Both the line with "energy of formation: -3.60 eV per atom" and the line with "calculated smallest direct gap: 2.913 eV" in the records below must appear in the output, along with every line between them, exactly and with nothing added.

(Stored data)
/---

Computed values

[rev-vdW-DF2] the reaction HCHO* → CH2* + O* on Si-terminated TaSi2(10-12) (remark: not checked against measurements; the surface itself rearranges): reaction energy (each species adsorbed separately) = -1.33 eV
[optB88-vdW//r²SCAN+rVV10] Cu (111), bare, reaction Ru(chd)(CO)3 → RuC8H7O2* + H* + CO* (in which further bonds part too; Ru(chd)(CO)3 = tricarbonyl(1,3-cyclohexadiene)ruthenium), surface cell area 0.88 nm² (remark: not checked against measurements; other bonds change too): reaction energy (from the separated reactants to the adsorbed products) = -0.66 eV
[r²SCAN+rVV10//rev-vdW-DF2] reaction SiCl4* → SiCl3* + Cl* on Si-terminated tetragonal MoSi2(112) precovered with 3.2 CH per nm², supercell area of 1.24 nm² (remark: not checked against measurements): reaction energy (each species adsorbed separately) = -1.90 eV
[optB88-vdW//rev-vdW-DF2] reaction Ta(CO)* → Ta* + CO* on Al-terminated Al3Ta(110) (remark: this method puts whole depositions too far uphill): reaction energy (each species adsorbed separately) = 1.28 eV
[RPBE//r²SCAN+rVV10] Ge monolayer on Si(001)-(2×1), bare except at the reaction site, reaction SiHCl* → Si* + HCl(g) (elimination from an adsorbed fragment; the group's Cl leaves with one of its own H atoms) bridging the two atoms of one dimer (Ge and Ge), 2.36 nm² supercell (remark: not checked against measurements): reaction energy (to the separated products) = 1.75 eV, reaction energy (to the adsorbed products, before desorption) = 1.76 eV, desorption energy of the gaseous product = -0.01 eV
[optB88-vdW//r²SCAN+rVV10] wz-CoO(0001) with 5.7 bridging OH nm⁻², as a model of the native oxide on cobalt, reaction [C5H7O2]* + Ru(tmm)(CO)3 → [C5H7O2]Ru(tmm)(CO)2* + CO (Ru(tmm)(CO)3 = tricarbonyl(trimethylenemethane)ruthenium) at a full inhibitor layer of acetylacetone (enol) (bound by Hacac + OH* → C5H7O2* + H2O; 2.8 per nm²), less one molecule per cell,, surface cell area 1.40 nm² (remark: not checked against measurements; other bonds change too; this method nearly closes the oxide's gap): reaction energy (from the separated reactants to the adsorbed products) = 1.04 eV, reaction energy (from the separated reactants to the separated products) = 1.29 eV
[ωB97M-V//r²SCAN+rVV10] methylated amorphous SiO2 with 2.8 × 10¹⁴ Si-CH3/cm² and 1.4 × 10¹⁴ OH/cm² (SiOCH model), reaction Co(CO)3(NO) → Co(CO)2(NO)* + CO, surface cell area 1.45 nm² (remark: not checked against measurements; its electronic state is in doubt; one patch of a glass that a learned potential made; the slab may have a lower form): reaction energy (from the separated reactants to the adsorbed products) = 0.29 eV, reaction energy (from the separated reactants to the separated products) = 0.64 eV, desorption energy of the gaseous product = 0.35 eV
[optB88-vdW//r²SCAN+rVV10] amorphous HfO2 with 6.7 OH per nm², reaction Ru(tmm)(CO)3 → Ru(tmm)(CO)2* + CO (Ru(tmm)(CO)3 = tricarbonyl(trimethylenemethane)ruthenium) at a full inhibitor layer of bis(dimethylamino)dimethylsilane (bound by SiMe2(NMe2)2 + H* → SiC4H12N* + C2H7N; 1.7 per nm²), less one molecule per cell,, 1.19 nm² cell (remark: not checked against measurements; one patch of a glass that a learned potential made): reaction energy (from the separated reactants to the adsorbed products) = -0.19 eV, reaction energy (from the separated reactants to the separated products) = 0.33 eV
1. Sb₆TeO₁₂ (R-3, no. 148): MACE-MPA-0+D3(BJ) (machine-learned potential) volume 16.4 A^3/atom
2. SiGeS₄ (P2₁, no. 4): DFT (LDA) volume 21.9 A^3/atom
3. YAsS (Pnma, no. 62): DFT-r2SCAN volume 20.9 A^3/atom
4. Ag2CuAl2 (Imm2): DFT-PBEsol volume 15.1 A^3/atom
5. SrIrZn2 (P63/mmc): SevenNet-l3i5 (machine-learned potential) volume 21.7 A^3/atom
6. AuPd₄Sc (Cmmm, no. 65): DFT-PBEsol volume 15.5 A^3/atom
7. Mg₂Rb₄IClBr₆ (C2/m, no. 12): PET-OMAD-S (machine-learned potential) volume 34.2 A^3/atom
8. Hg₃Se₂Te (P31m, no. 157): Stillinger-Weber (force field) volume 29.9 A^3/atom
9. Zn₃Mg₃B₂N₆ (I4mm, no. 107): DFT-PBEsol volume 10.4 A^3/atom
10. Heusler SnNi₂U: DFT-PBEsol volume 16.2 A^3/atom; vs lab value: volume 17.05 Å³/atom (diffraction)
11. Hg₄MgS₄Te (I-4m2, no. 119): SevenNet-0+D3(BJ) (machine-learned potential) volume 26.8 A^3/atom
12. Au₃Ag₃CuPd (C2, no. 5): DFT-r2SCAN volume 16.4 A^3/atom
13. Hf2Zr2SiC2 (Cmcm): DFT-PBEsol volume 15.4 A^3/atom
14. In4PAs3 (Cm): DFT-r2SCAN volume 27.8 A^3/atom
15. TiCl₂ (Cm, no. 8): rev-vdW-DF2 (remark: doubtful: it relaxed to a cell whose proportions differ from the given one's by over 8%) volume 18.9 A^3/atom
16. SnGeSi₇C₃ (Cm, no. 8): DFT-PBEsol volume 15.4 A^3/atom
DFT results

* BaAlGeF (space group P4/nmm): PET-OMat-S (machine-learned potential) mean atomic volume 22.8 Å³/atom
* ScCoTiSi2 (space group C2/m), manganese dopant on a cobalt site (Mn_Co), 1 in 6: HSE06 hybrid DFT substitution energy 1.90 eV
* CsScHgF6 (space group P312), neutral O interstitial, 27-atom cell, from the pure elements: r2SCAN+D3(BJ)-ATM E_f 2.22 eV
* Ba2CuTeO6 (space group I4/mmm), neutral oxygen interstitial (O_i), 30-atom cell: HISS net spin magnetization integrated over the cell 3 Bohr magnetons, maximum local spin moment 0.836 Bohr magnetons
* Ruddlesden-Popper strontium orthotitanate (space group I4/mmm), sodium dopant on a titanium site (Na_Ti), 1 in 5: r2SCAN meta-GGA net spin magnetization integrated over the cell 3 Bohr magnetons, maximum local spin moment 0.732 Bohr magnetons
* SrFeRhAs2(100) surface (space group I-4m2), 7.9 Å film: r2SCAN meta-GGA work function φ 3.82 eV
* SrPd2Ga (space group R-3m), neutral Sr vacancy (16-fold site), 48-atom cell: DFT-LDA DOS within ~0.4 eV of EF 0.404 states/eV per atom
* TiSe5 (space group Cmcm), bismuth dopant on a selenium site (Bi_Se) (3-fold site), 3.33% Bi: r2SCAN+D3(BJ)-ATM (remark: doubtful: the moment doesn't fit the electron count, so bands are partly filled on this k-mesh) calculated E_gap (HOMO-LUMO) 0.000 eV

Task: estimate the r²SCAN+rVV10 result for Fm-3m Au(100) on Fm-3m LuN(100) (remark: this method failed a lab check: work of separation).
Answer: work of separation 1.53 J/m²

Q: What does a dielectric-dependent hybrid + SOC give for LaGaO3/LaAl0.75Y0.25O3 on LaAl0.75Y0.25O3(001) (remark: this method failed a lab check: barrier for electrons)?
A: The electron barrier from the first layer into the second is 0.660 eV.

Task: estimate the r²SCAN+rVV10 with HSE06 band edges result for Fd-3m ZnGa₂O₄(110) on top of F-43m CdSe(110).
Answer: valence offset (film less substrate) -2.15 eV and conduction offset (film less substrate) 0.876 eV

Q: What does r²SCAN+rVV10 with HSE06 band edges give for Pnma Sb₂S₃(100) on top of P6₃/mmc BN(0001)?
A: The valence offset (film less substrate) is 1.00 eV and the conduction offset (film less substrate) is -2.73 eV.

DFT results

At the PBEsol level, ZnSiN2 (space group I-42d) (+2% biaxial strain in the (110) plane) (remark: without LO-TO splitting) shows a highest optical phonon frequency at Γ of 847 cm^-1.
First-principles data

We ran r2SCAN on a random alloy of In0.867Sc0.133N (P63mc) and found that its average volume per atom is 15.4 Å³ per atom.
We ran r2SCAN on a substitutionally disordered alloy of Gd0.5La1.5O3 (Ia-3, no. 206) and found that its average volume per atom is 17.7 Å³ per atom.
When a random alloy of CuIn0.375Ga0.625Se2 (I-42d) is calculated with r2SCAN, the average volume per atom is 22.8 Å³ per atom.
When a substitutionally disordered alloy of LaBi0.767Te0.233 (Fm-3m, no. 225) is calculated with r2SCAN+rVV10, the average volume per atom is 35.7 Å³ per atom.
When a random alloy of ZnSe0.745S0.255 (F-43m) is calculated with r2SCAN, the average volume per atom is 21.9 Å³ per atom.
When tetragonal C10H8CdN2O4S (P-42_1m, no. 113) is calculated with r2SCAN+rVV10, the average volume per atom is 10.7 Å³ per atom.
We ran r2SCAN on monoclinic Al1 O4 W1 (C2/m, no. 12) and found that its average volume per atom is 9.9 Å³ per atom. Experiment gives it a volume of 9.78 Å³/atom (diffraction).
When a substitutionally disordered alloy of YAs0.5V0.5O4 (I4_1/amd, no. 141) is calculated with r2SCAN, the average volume per atom is 13.2 Å³ per atom.
When rhombohedral Bi3 In3 S8 (R-3m, no. 166) is calculated with r2SCAN+rVV10, the average volume per atom is 26.5 Å³ per atom.
When a substitutionally disordered alloy of La3Ir0.5Sb0.5O7 (Cmcm, no. 63) is calculated with r2SCAN, the average volume per atom is 14.8 Å³ per atom.
When monoclinic Br3 F1 Mn2 (C2/m, no. 12) is calculated with r2SCAN+U+rVV10, the average volume per atom is 26.1 Å³ per atom.
We ran r2SCAN+U on spinel ZnCr2O4 and found that its average volume per atom is 10.3 Å³ per atom. In experiments on it, the volume is 10.32 Å³/atom (298 K, diffraction).
When tetragonal Ba1 Ni1 Zn1 (P4/nmm, no. 129) is calculated with r2SCAN+rVV10, the average volume per atom is 26.1 Å³ per atom.
We ran r2SCAN+rVV10 on a substitutionally disordered alloy of Ir0.381Pt0.619S2 (P-3m1, no. 164) and found that its average volume per atom is 17.5 Å³ per atom.
When orthorhombic O2 Rb3 Tl1 (Pmmn, no. 59) is calculated with r2SCAN+rVV10, the average volume per atom is 27.0 Å³ per atom.
When a random alloy of Cu2SiSe2.25S0.75 (Cc) is calculated with r2SCAN, the average volume per atom is 19.8 Å³ per atom.
When a substitutionally disordered alloy of GdYTi2O7 (Fd-3m, no. 227) is calculated with r2SCAN, the average volume per atom is 11.8 Å³ per atom.
When NaCl-type ThSb is calculated with r2SCAN+rVV10, the average volume per atom is 32.0 Å³ per atom. Experiment gives it a volume of 31.52 Å³/atom (diffraction).
We ran r2SCAN on a random alloy of Sc0.35In0.65NbO4 (P2/c) and found that its average volume per atom is 11.9 Å³ per atom.
When a random alloy of Ta0.25Ti0.75B2 (P6/mmm) is calculated with r2SCAN, the average volume per atom is 8.7 Å³ per atom.
When a substitutionally disordered alloy of Cu2Hg0.75Fe0.25SiS4 (Pmn2_1, no. 31) is calculated with r2SCAN, the average volume per atom is 18.9 Å³ per atom.
When Ba2ZnGe2O7 (P-421m) is calculated with r2SCAN, the average volume per atom is 16.2 Å³ per atom.
When a random alloy of Ta0.5Nb0.5Ge2 (P6222) is calculated with r2SCAN, the average volume per atom is 16.1 Å³ per atom.
When a random alloy of Mg0.114Zn0.886Te (P63mc) is calculated with r2SCAN+rVV10, the average volume per atom is 28.7 Å³ per atom.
First-principles data

ωB97M-V//ωB97X-D3(BJ) gives the gas-phase dissociative electron attachment e⁻ + Si(CH2SiMe3)(OMe)3 → Si(CH2SiMe3)(OMe)2⁻ + OCH3 (remark: not checked against measurements) a thermochemical threshold at 0 K of 3.87 eV.
RPBE gives a Vac_Pd center in Al3Pd2 (space group No. 164) (remark: the same calculation in r2SCAN missed its lab check on diffusion in compounds) an effective defect formation energy in the stoichiometric compound at 300 °C of 0.90 eV.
DFT results

Calculations on NpHI$_6$ (No. 12) with r2SCAN+rVV10 yield a maximum sphere-projected spin moment of 2.80 Bohr magnetons.
Calculations on Li2Mg2MnFe(PO4)4 (P1) with r2SCAN+U yield a maximum sphere-projected spin moment of 4.00 Bohr magnetons.
With r²SCAN, we obtain for HfNbMn$_4$ (No. 164) a maximum sphere-projected spin moment of 3.07 Bohr magnetons.
With r2SCAN+rVV10, we obtain for NaAg$_2$SnF$_8$ (No. 10) a maximum sphere-projected spin moment of 0.30 Bohr magnetons.
Calculations on CoTi$_2$S$_4$ (No. 12) with r²SCAN yield a maximum sphere-projected spin moment of 1.76 Bohr magnetons.
Calculations on MnFe2 (I4/mmm) with r²SCAN yield a maximum sphere-projected spin moment of 3.25 Bohr magnetons.
With r2SCAN+U, we obtain for Fe$_3$OF$_5$ (No. 4) a maximum sphere-projected spin moment of 3.82 Bohr magnetons and a total energy of the lowest non-AM ordering minus that of the lowest AM ordering of -3.6 meV per magnetic atom.
Calculations on K$_2$Cr(CO$_3$)(PO$_4$) (No. 11) with r2SCAN+U yield a maximum sphere-projected spin moment of 2.46 Bohr magnetons.
With r²SCAN, we obtain for Cu$_3$(AsF$_6$)F$_6$ (No. 229) a maximum sphere-projected spin moment of 0.87 Bohr magnetons.
With r²SCAN, we obtain for BiCu$_2$O$_4$ (No. 88) a maximum sphere-projected spin moment of 0.55 Bohr magnetons, a splitting between spin-up and spin-down bands averaged over the top 1 eV of filled states of 0.056 eV, a mean spin-splitting energy over the first 1 eV of the unoccupied bands of 0.052 eV and a total energy of the lowest non-AM ordering minus that of the lowest AM ordering of 2.2 meV per magnetic atom.
Calculations on RbCrP$_2$O$_7$ (No. 14) with r2SCAN+U yield a maximum sphere-projected spin moment of 2.41 Bohr magnetons and a total energy of the lowest non-AM ordering minus that of the lowest AM ordering of -1.0 meV per magnetic atom.
Calculations on AgBiPdF$_6$ (No. 102) with r²SCAN yield a maximum sphere-projected spin moment of 1.41 Bohr magnetons and a total energy of the lowest non-AM ordering minus that of the lowest AM ordering of -5.4 meV per magnetic atom.
With r2SCAN+U+rVV10, we obtain for Ni2I3Br (C2/m) a maximum sphere-projected spin moment of 1.55 Bohr magnetons.
Calculations on GdCoC (No. 131) with r²SCAN yield a maximum sphere-projected spin moment of 6.95 Bohr magnetons and a total energy of the lowest non-AM ordering minus that of the lowest AM ordering of -63 meV per magnetic atom.
Calculations on Zr$_4$MnBi (No. 62) with r²SCAN yield a maximum sphere-projected spin moment of 2.94 Bohr magnetons and a total energy of the lowest non-AM ordering minus that of the lowest AM ordering of -95 meV per magnetic atom.
Calculations on Ba$_2$InCrTe$_5$ (No. 36) with r2SCAN+rVV10 yield a maximum sphere-projected spin moment of 3.32 Bohr magnetons and a total energy of the lowest non-AM ordering minus that of the lowest AM ordering of -1.8 meV per magnetic atom.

{"formula": "Ni₂RbF₆", "sg": "C2/c, #15", "xc": "PBE+U", "calculated lowest unoccupied minus highest occupied band energy on the Brillouin-zone sampling grid (can exceed the band gap, 0 if smaller than 0.1 eV) [eV]": 1.55}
HfCuNi3Zn (space group R3m) by HSE03+SOC => atomic volume 13 Å3/atom
CaWSe4 (space group I41/a) by PET-MAD-S 1.6 (machine-learned potential) => lowest ω_opt(Γ) (< 0 if imaginary) 41.84 cm-1
Li2AgSn (space group Fm-3m) by LDA => formation enthalpy -0.4 eV per atom
orthorhombic PtGe (space group Imm2) by r²SCAN => atomic volume 19 Å3/atom [lab value: PtGe (Pnma): volume = 16.14 Å³/atom (diffraction)]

Simulation summary

Ca2SiGeO6 in Fm-3m by HISS (remark: doubtful: the cell and its end members may not have kept one structure) → ΔH_mix relative to CaSiO3 (Pm-3m) and CaGeO3 (Pm-3m) 1.152 meV per atom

Computed values

## ZnO [F-43m]
r2SCAN results
volume: 11.8 Å³/atom
experiment: ZnO (P63mc): volume = 11.90 Å³/atom (298 K, diffraction)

DFT results

L10 CoNi [P4/mmm] by LDA (remark: doubtful: it includes the strain energy of another functional's geometry) => enthalpy of mixing ΔH_mix with respect to pure Fm-3m nickel and Fm-3m cobalt -4.370 meV/atom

Computed values

## monolayer GeS (SnS type), at -2% strain along the armchair axis with the other axis held, in a form with the polar displacement turned along the zigzag axis, on the polar form's lattice
PBEsol results
remark: not checked against measurements
energy measured from that of the polar phase: 54.09 meV per 4-atom cell

## monolayer GeSe (SnS type), at -2% strain along the zigzag axis with the other axis held, in a form with no polar shift, on the polar form's lattice
LDA results
remark: not checked against measurements
energy measured from that of the polar phase: 26.30 meV per 4-atom cell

Calculated properties

Pd-Au-Sn compound PdAu₃Sn in P3m1, -2.25% biaxial strain in the (0001) plane
functional: PBE
volume: 20.0 Å³ per atom

ordered AlTe₀.₅Se₀.₂₅S₀.₂₅ in P3m1
functional: PBE+D3(BJ)
volume: 26.6 Å³ per atom

InSe, sheet
functional: PBE+D3(BJ)
calculated band gap: 1.63 eV

ordered In₀.₅Ga₀.₅P₀.₅Sb₀.₅ in Pmn2₁, on the lattice of InGaAsSb
functional: PBEsol
remark: doubtful
density of states within about 0.2 eV of the Fermi level: 0.034 states/eV per atom

ordered GaSb₀.₇₅P₀.₂₅ in P-43m
functional: PBEsol
remark: doubtful
density of states within about 0.2 eV of the Fermi level: 0.020 states/eV per atom

ScBiO4 in I-4
functional: PBE
remark: doubtful
hole mass (harmonic mean over directions): 7.534 m_e

1T-SnSe₂ in P-3m1, +1.5% shear strain between [1-100] and [11-20]
functional: MACE-MPA-0+D3(BJ) (machine-learned potential)
lowest optical phonon at the zone centre (negative if imaginary): 116.7 cm⁻¹

ordered WSe₁.₂₅Te₀.₇₅ in P3m1
functional: PBE
mean electron mass: 0.55 electron masses

Ti-Nb-Co compound TiNbCo₆ in P4/mmm
functional: LDA
remark: doubtful: it includes the strain energy of another functional's geometry
energy of formation: -0.31 eV per atom

ordered Sn₀.₅Ge₀.₂₅Si₀.₂₅O₂ in Cmm2
functional: PBEsol
bulk modulus: 218 GPa

zinc-blende InN, -1.5% biaxial strain in the (001) plane
functional: LDA
remark: without LO-TO splitting
top optical phonon: 487 cm⁻¹
experimental value: InN (F-43m): highest zone-centre phonon = 457 cm⁻¹ (film, Raman scattering)

Hg₃Zn₃S₅Se in P3m1
functional: LAK
calculated band gap: 0.29 eV

iron nickel oxide Fe₂Ni₂O in Cmmm
functional: PBE
net moment: 1.50 μB per atom

lanthanum yttrium titanium oxide La₃YTi₄O₁₂ in Im-3m
functional: LDA
remark: doubtful: it includes the strain energy of another functional's geometry
energy of formation: -3.60 eV per atom

SnSi5C6 in Cm, -3.6% biaxial strain in the (001) plane
functional: PBEsol
calculated smallest direct gap: 2.363 eV

T-phase AgNbO₃, +2% biaxial strain in the (001) plane
functional: HSE06@PBE
calculated smallest direct gap: 2.913 eV
experimental value: AgNbO3 (Pbcm): optical gap = 2.8 eV (roughly, at an unstated temperature, by optical absorption, on a polycrystal)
Calculated properties

Sc4CoAu2Ga (R-3m) | r2SCAN | volumetric mass density: 8.007 g cm⁻³ | mean nearest-neighbor separation: 2.789 angstrom | unit cell dimension a: 4.702 angstrom | c: 22.83 angstrom | mean Au-site bond distance (CN = 14): 3.065 angstrom
Sr2Ga2Bi (Cmmm), +2% isotropic strain within the (001) plane | r2SCAN | unit cell dimension a: 4.397 angstrom | cell length b: 15.21 angstrom | c: 4.504 angstrom | volumetric mass density: 5.772 g cm⁻³ | mean nearest-neighbor separation: 3.008 angstrom | shortest Bi–neighbor distance in the first coordination shell: 3.198 angstrom
C22H8NiO6S12 (P21/c), P = 3 GPa | HSE06+D3(BJ) | theoretical energy band gap: 0.84 eV
ordered AgCd0.5Zn1.5GaS4 (P1), P = 4 GPa | PBEsol | volume: 19.7 Å^3/atom
SrAuPb2Ge (I4mm) | LDA | mean density of states in a window of roughly ±0.2 eV centred on EF: 0.432 states/eV per atom
LaNiCoSn2 (P4/nmm) | r2SCAN | mean density of states in a window of roughly ±0.2 eV centred on EF: 0.684 states/eV per atom | spin polarisation of the electronic states near the Fermi level: -15.98 % | largest atomic spin magnetic moment: 1.239 Bohr magnetons
Hf3NiN (Cmcm) | WC (remark: doubtful: it includes the strain energy of another functional's geometry) | ΔHf: -1.17 eV/atom
Ca2MnSe3 (Cmcm), ferromagnetic order | HSE12s | theoretical energy band gap: 2.32 eV
Cd5ZnS5Se (Cm) | GLLB-SC | orientationally averaged effective hole mass (harmonic average): 0.463 mₑ
RhCo6Pt (P-6m2) | PBEsol | volume: 11.5 Å^3/atom
WGe2 (Fddd) | PBEsol | volume: 15.0 Å^3/atom
ordered Hg0.75Zn0.25S (Amm2), Imm2 site ordering | PET-OMat-S (machine-learned potential) | ΔHf: -0.28 eV/atom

\---

- THE ANSWER:
energy of formation: -3.60 eV per atom

SnSi5C6 in Cm, -3.6% biaxial strain in the (001) plane
functional: PBEsol
calculated smallest direct gap: 2.363 eV

T-phase AgNbO₃, +2% biaxial strain in the (001) plane
functional: HSE06@PBE
calculated smallest direct gap: 2.913 eV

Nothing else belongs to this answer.